Connecting Head Start Families with Peer Support Groups
Unique research-based tool helps identify community needs and while connecting families.
From time to time, Parent Gauge will be featuring special guest blogs from users in the Head Start community who have experienced the power of Parent Gauge. They’ll share with you some of the unique ways that the tool has enabled them to improve their parent engagement efforts. Check out this great story about creative parent engagement at CAP Tulsa!
CAP Tulsa is a nationally recognized provider of research-based, high-quality early education for low-income children from birth through 4-years old. CAP Tulsa continues to evolve to meet the community needs of the vulnerable children and families we serve, believing that promoting the healthy development of young children, in partnership with their parents and caregivers, is the strategy most likely to be effective at breaking the intergenerational cycle of poverty.
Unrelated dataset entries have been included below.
Relaxed structures: Mo2S3Se

One point defect at a time was put into Mo2S3Se: Mo vacancy (next to 6 S); S-on-Mo antisite (next to 6 S); O interstitial. The perfect cell has 24 atoms. Its lattice was held, and the atoms relaxed.

A neutral O interstitial in Mo2S3Se (P3m1), 24-atom cell, relaxed in PBE+D3(BJ) (GPAW):
25
Lattice="6.3592 0 0 -3.1796 5.5072 0 0 0 12.2384" pbc="T T T"
S 0.125 1.74 1.377
S 3.326 1.761 1.35
S -1.472 4.465 1.35
S 1.729 4.486 1.357
Mo 1.766 0.792 2.85
Mo 4.876 0.793 2.887
Mo 0.14 3.606 2.887
Mo 3.31 3.573 2.917
Se 0.154 1.723 4.46
Se 3.31 1.72 4.621
Se -1.445 4.499 4.621
Se 1.719 4.491 4.655
S 0.866 1.312 6.431
S 4.675 0.957 7.898
S -0.102 3.698 7.898
S 3.115 3.685 7.873
O 1.525 0.932 8.407
Mo 1.513 4.61 9.417
Mo -0.046 1.838 9.478
Mo 3.067 1.831 9.466
Mo -1.663 4.654 9.466
S 4.697 0.945 10.98
S -0.08 3.686 10.98
S 3.122 3.681 10.97
S 1.523 0.933 11.077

CAP Tulsa has approached Parent Gauge and its potential capabilities and benefits, much like we do anything new in our agency, with a testing and piloting mindset. When possible, we test ideas or new products at one school prior to scaling agency-wide. Over the last two years, we’ve implemented Parent Gauge using this phased testing approach. During the ’19-’20 school year, we’ve hit the last phase of testing and are fully deploying the tool as part of a larger cycle of assessments, planning, and action.
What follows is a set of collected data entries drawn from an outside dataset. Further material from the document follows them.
Relaxed structures from a DFT study of the reaction CH3* → CH2* + H* (decomposition of an adsorbed fragment; the group's H moves to a surface Si atom that is two bonds from its site) at two neighbouring top atoms (Si-CH3 and bare Si) on otherwise H-covered 4H-SiC(0001)

They can include metastable forms and reference structures, such as a clean host or a free molecule. Learned potentials proposed many of the starting structures, and made any amorphous part.

A slab (C49H25Si48, net moment 1 μB), relaxed in r2SCAN+rVV10 with the first 36 atoms held:
122
Lattice="10.6518 0 0 -5.3259 9.2247 0 0 0 25" pbc="T T F"
H 1.775 0 6
H 7.101 0 6
H -0.888 1.538 6
H 4.438 1.538 6
H 1.775 3.075 6
H 7.101 3.075 6
H -0.888 4.612 6
H 4.438 4.612 6
H -3.551 6.15 6
H 1.775 6.15 6
H -0.888 7.687 6
H 4.438 7.687 6
C 1.775 0 7.08
C 7.101 0 7.08
C -0.888 1.538 7.08
C 4.438 1.538 7.08
C 1.775 3.075 7.08
C 7.101 3.075 7.08
C -0.888 4.612 7.08
C 4.438 4.612 7.08
C -3.551 6.15 7.08
C 1.775 6.15 7.08
C -0.888 7.687 7.08
C 4.438 7.687 7.08
Si 3.551 0 7.707
Si 8.877 0 7.707
Si 0.888 1.538 7.707
Si 6.213 1.538 7.707
Si -1.775 3.075 7.707
Si 3.551 3.075 7.707
Si 0.888 4.612 7.707
Si 6.213 4.612 7.707
Si -1.775 6.15 7.707
Si 3.551 6.15 7.707
Si -4.438 7.687 7.707
Si 0.888 7.687 7.707
C 3.55 0.001 9.589
C 8.877 0 9.588
C 0.888 1.538 9.59
C 6.213 1.538 9.588
C -1.775 3.075 9.588
C 3.55 3.075 9.589
C 0.888 4.612 9.589
C 6.213 4.612 9.588
C 3.55 6.149 9.589
C -1.775 6.15 9.589
C -4.438 7.687 9.588
C 0.888 7.687 9.588
Si 0 0.001 10.223
Si 5.326 0 10.221
Si 2.663 1.538 10.225
Si 7.989 1.538 10.222
Si 0 3.076 10.224
Si 5.325 3.075 10.224
Si -2.663 4.612 10.222
Si 2.662 4.612 10.226
Si 0.001 6.149 10.224
Si 5.325 6.149 10.221
Si -2.663 7.688 10.222
Si 2.663 7.687 10.222
C 0.001 0.001 12.114
C 5.327 0 12.109
C 2.662 1.539 12.117
C 7.99 1.538 12.111
C 0 3.076 12.114
C 5.324 3.075 12.114
C -2.662 4.613 12.11
C 2.662 4.611 12.117
C 0.001 6.148 12.114
C 5.325 6.148 12.109
C -2.663 7.688 12.112
C 2.663 7.687 12.111
Si 3.551 0.001 12.738
Si 8.876 -0.001 12.738
Si 0.888 1.539 12.746
Si 6.214 1.538 12.737
Si -1.775 3.075 12.739
Si 6.214 4.612 12.736
Si 3.55 6.149 12.74
Si -1.775 6.151 12.738
Si -4.439 7.687 12.735
Si 0.887 7.687 12.738
Si 3.549 3.075 12.751
Si 0.888 4.611 12.751
C 3.559 0.001 14.625
C 0.884 1.547 14.633
C 6.217 1.537 14.62
C -1.776 3.076 14.624
C 3.548 3.075 14.64
C 0.888 4.61 14.64
C 6.216 4.612 14.618
C 3.55 6.15 14.625
C -1.777 6.153 14.621
C 0.887 7.689 14.622
C 6.208 7.678 14.621
C 3.55 9.223 14.622
Si 7.101 0 15.24
Si 4.446 1.538 15.245
Si 9.758 1.535 15.243
Si 7.101 3.075 15.238
Si -0.893 4.617 15.24
Si 4.445 4.615 15.24
Si -3.55 6.148 15.242
Si 1.774 6.154 15.243
Si -0.886 7.686 15.244
Si 4.436 7.687 15.244
Si -3.552 9.221 15.217
Si 1.775 3.075 15.294
H 7.1 0.001 16.731
H 4.474 1.522 16.735
H 9.732 1.524 16.733
H 7.097 3.076 16.73
H -0.93 4.634 16.731
H 4.479 4.638 16.73
H 7.101 6.145 16.733
H 1.778 6.181 16.734
H -0.883 7.682 16.735
H 4.437 7.689 16.735
C 1.772 3.045 17.163
H 2.105 2.07 17.528
H 0.772 3.22 17.563
H 2.435 3.802 17.582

At the beginning of this school year, a multi-disciplinary team met to review the results from the previous school year and brainstorm on different strategies to address some of the lower scores on our Parent Gauge assessments. After much discussion, the group decided to first focus on the lowest scoring question in our pilot, ‘I feel connected to other parents and adults.’ Many ideas were circulated, but the one that the group kept coming back to was providing a coffee morning for parents. The group wouldn’t just be providing coffee and space for parents to meet, but the group’s interaction would be facilitated by different members of the agency’s support and leadership team. These facilitators would lead discussions and would use different question prompts to assist conversation and create connections between parents and caregivers.
The idea was seen as informal enough to not cause an undue burden on any group, but also a unique way to address community needs by increasing parents’ social networks and feelings of connectedness to other parents and adults, along with building relationships with school-based staff.
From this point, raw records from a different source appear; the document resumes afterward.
Relaxed structures: Sr

In pure Sr, every Sr atom was replaced by Na or Ta. Each began in the structure of Sr, and the atoms and the lattice relaxed within its symmetry.

Sr (Im-3m), relaxed in PBE (GPAW):
{"group": "Im-3m", "cell": {"a": 4.751}, "sites": [["Sr", "2a", 0, 0, 0]]}

Sr (Im-3m), relaxed in LDA (VASP):
{"group": "Im-3m", "cell": {"a": 4.572}, "sites": [["Sr", "2a", 0, 0, 0]]}

Sr (Im-3m), relaxed in TPSS (VASP):
{"group": "Im-3m", "cell": {"a": 4.753}, "sites": [["Sr", "2a", 0, 0, 0]]}

Na (Im-3m), relaxed in PBE (GPAW):
{"group": "Im-3m", "cell": {"a": 4.202}, "sites": [["Na", "2a", 0, 0, 0]]}

Na (Im-3m), relaxed in LDA (VASP):
{"group": "Im-3m", "cell": {"a": 4.048}, "sites": [["Na", "2a", 0, 0, 0]]}

Na (Im-3m), relaxed in TPSS (VASP):
{"group": "Im-3m", "cell": {"a": 4.231}, "sites": [["Na", "2a", 0, 0, 0]]}

Ta (Im-3m), relaxed in TPSS (VASP):
{"group": "Im-3m", "cell": {"a": 3.295}, "sites": [["Ta", "2a", 0, 0, 0]]}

To ensure the team had a documented way to test this change idea, we used the PDSA (Plan-Do-Study-Act) tool to identify our initial hypothesis and predictions of what might happen along with data that showed what actually happened over a six-week period.
To create connections, the initial coffee morning welcomed 18 parents and was then regularly attended by 12 parents who would stay for about an hour every Thursday morning. The final coffee morning before winter break morphed into more of a potluck with homemade biscuits and gravy included. Anecdotally we know that the group has been essential in connecting a previously isolated mother to participating in a parent planning committee at the school. The coffee morning has been a successful strategy to connect some parents and continues to evolve.
In another six-week period, the larger multi-disciplinary team will test having parents facilitate the coffee morning on their own. An agency staff member still turns on the coffee and greets them every Thursday morning because it is an important, simple step in creating a warm and welcoming environment, but parents are directing the conversation and the group on their own. The agency is continuing to think about how best to utilize and leverage this group of parents (that we know is regularly meeting) to help us think about and test different ideas related to family engagement.